Instead of the mistaken notion of learning as fun and exploration, we must return gravitas to the classroom. Gravitas is the element most lacking in the K-12 classroom today. American culture today is so shallow and pleasure-sodden that we don’t really know what gravitas is anymore. It is not a word heard often. Gravitas is a sense of seriousness about what we are doing. Our work, in Christian terms, is a high calling from God. The Romans had gravitas. As Christians we should have it too, but with the added element of joy.

Until I read this piece, it had not occurred to me that unschoolers have a very similar understanding of education as the folks who developed Common Core. They carry the academic problems of the political moment with them.

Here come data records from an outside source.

Simulation summary

| crystal | space group | system | theory | result | experiment |
|---|---|---|---|---|---|
| V2S2SeTe | P3m1 | - | PBE+D3(BJ) | unit-cell edge length a 3.264 Å; unit cell dimension c 24.56 Å | - |
| Zr₂AlC MAX phase | - | nitrogen on the carbon site, substituted fraction x = 1/8 | r2SCAN meta-GGA | unit-cell edge length a 3.312 Å; unit cell dimension c 14.53 Å; mean distance between the dopant and its 6 nearest neighbours 2.281 Å; volumetric strain based on volume per atom -0.768 % | - |
| In₂PAs | Cm, monoclinic | - | DFT (PBE) | unit-cell edge length a 22.31 Å; lattice constant b 4.297 Å; unit cell dimension c 7.435 Å | - |
| matlockite-type BaFI | - | - | DFT (PBEsol) | unit-cell edge length a 4.615 Å; unit cell dimension c 7.903 Å | a = 4.66 Å (PbFCl type) |
| Mg₃ZnO₄ | Cmmm, orthorhombic | lithium on the magnesium site (site 1 of 2), substituted fraction x = 1/18 | DFT (PBEsol) | unit-cell edge length a 5.977 Å; lattice constant b 8.396 Å; unit cell dimension c 2.996 Å; mean distance between the dopant and its 6 nearest neighbours 2.162 Å; volumetric strain based on volume per atom -0.463 % | - |
| W₂CuAl₅ | Cmmm, orthorhombic | chromium on the tungsten site (next to 12 Al), doped with 25% chromium and biaxially strained by +1.6% in the (110) plane | DFT (PBE) | unit-cell edge length a 5.309 Å; lattice constant b 5.435 Å; unit cell dimension c 8.382 Å; mean distance between the dopant and its 12 nearest neighbours 2.816 Å; volumetric strain based on volume per atom -0.458 % | - |
| TaSnSe₂S₂ | Pm, monoclinic | - | PBE+D3(BJ) | unit-cell edge length a 5.807 Å; lattice constant b 3.585 Å; unit cell dimension c 6.644 Å; ρ 6.265 g/cc; avg. NN distance r_NN 2.532 Å; angle between the a and c axes of the conventional cell 91.22 ° | - |
| SnSi₆C | P1, triclinic | aluminum on the tin site, substituted fraction x = 1/4 | DFT (PBEsol) | unit-cell edge length a 3.550 Å; lattice constant b 6.388 Å; unit cell dimension c 6.688 Å; mean distance between the dopant and its 4 nearest neighbours 2.511 Å; volumetric strain based on volume per atom -1.922 % | - |
| CoPtCu | P3m1, trigonal | ruthenium on the cobalt site, Ru doping level: 25% | DFT (PBEsol) | unit-cell edge length a 2.645 Å; unit cell dimension c 6.355 Å; mean distance between the dopant and its 12 nearest neighbours 2.622 Å; volumetric strain based on volume per atom 1.913 % | - |
| CoNi | R-3m | - | DFT (PBEsol) | unit-cell edge length a 2.440 Å; unit cell dimension c 12.05 Å; ρ 9.427 g/cc; avg. NN distance r_NN 2.440 Å; minimum distance between any two atoms 2.440 Å | - |
| BiTeCl | P6₃mc, hexagonal | - | PBE+D3(BJ) | unit-cell edge length a 4.246 Å; unit cell dimension c 12.44 Å | a = 4.245, c = 12.399 Å (hexagonal layered low-pressure phase, single crystal, single-crystal XRD) |
| Sn2SiGeC4 | P-4m2 | In substituting for Sn, 1 in 8 | DFT (PBEsol) | unit-cell edge length a 3.334 Å; unit cell dimension c 9.627 Å; mean distance between the dopant and its 4 nearest neighbours 2.192 Å; volumetric strain based on volume per atom 0.129 % | - |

I feel like both groups of educators rely on caricatures to push them to ever more extreme views on education. The unschoolers portray traditional schools as the death of a lifetime love of learning – and surely some bad schools are, but hardly all. I went to public school and had several teachers who made me fall in love with subjects I would have otherwise not been all that thrilled about. They say this enough times, however, that they actually come to believe they should toss out any activity that even remotely resembles a day at a traditional school. Throw out schedules, discipline, having goals for what your kid should know by the end of the year. Some even think that families should go for months on end doing nothing even remotely structured after pulling a child out of a traditional school. (They call this de-schooling.) The classical education folks spend an incredible amount of time trying to convince people that rote learning is optimal for children, and a nostalgic appeal to how they think one-room schoolhouses operated is the sum total of their arguments. I can tell you as someone with a gifted child that bright young things often resist learning this way and project-based education offers a lot of advantages if you do not want to morph into an unkind, authoritarian household. Project-based schooling is not an unserious endeavor.

The only way to escape these arguments is to go back to basics: What is it that you want an education to do for your child? This question should preface any discussion of what your day should look like. I think all of these folks would arrive at different opinions if they were intellectually honest with themselves.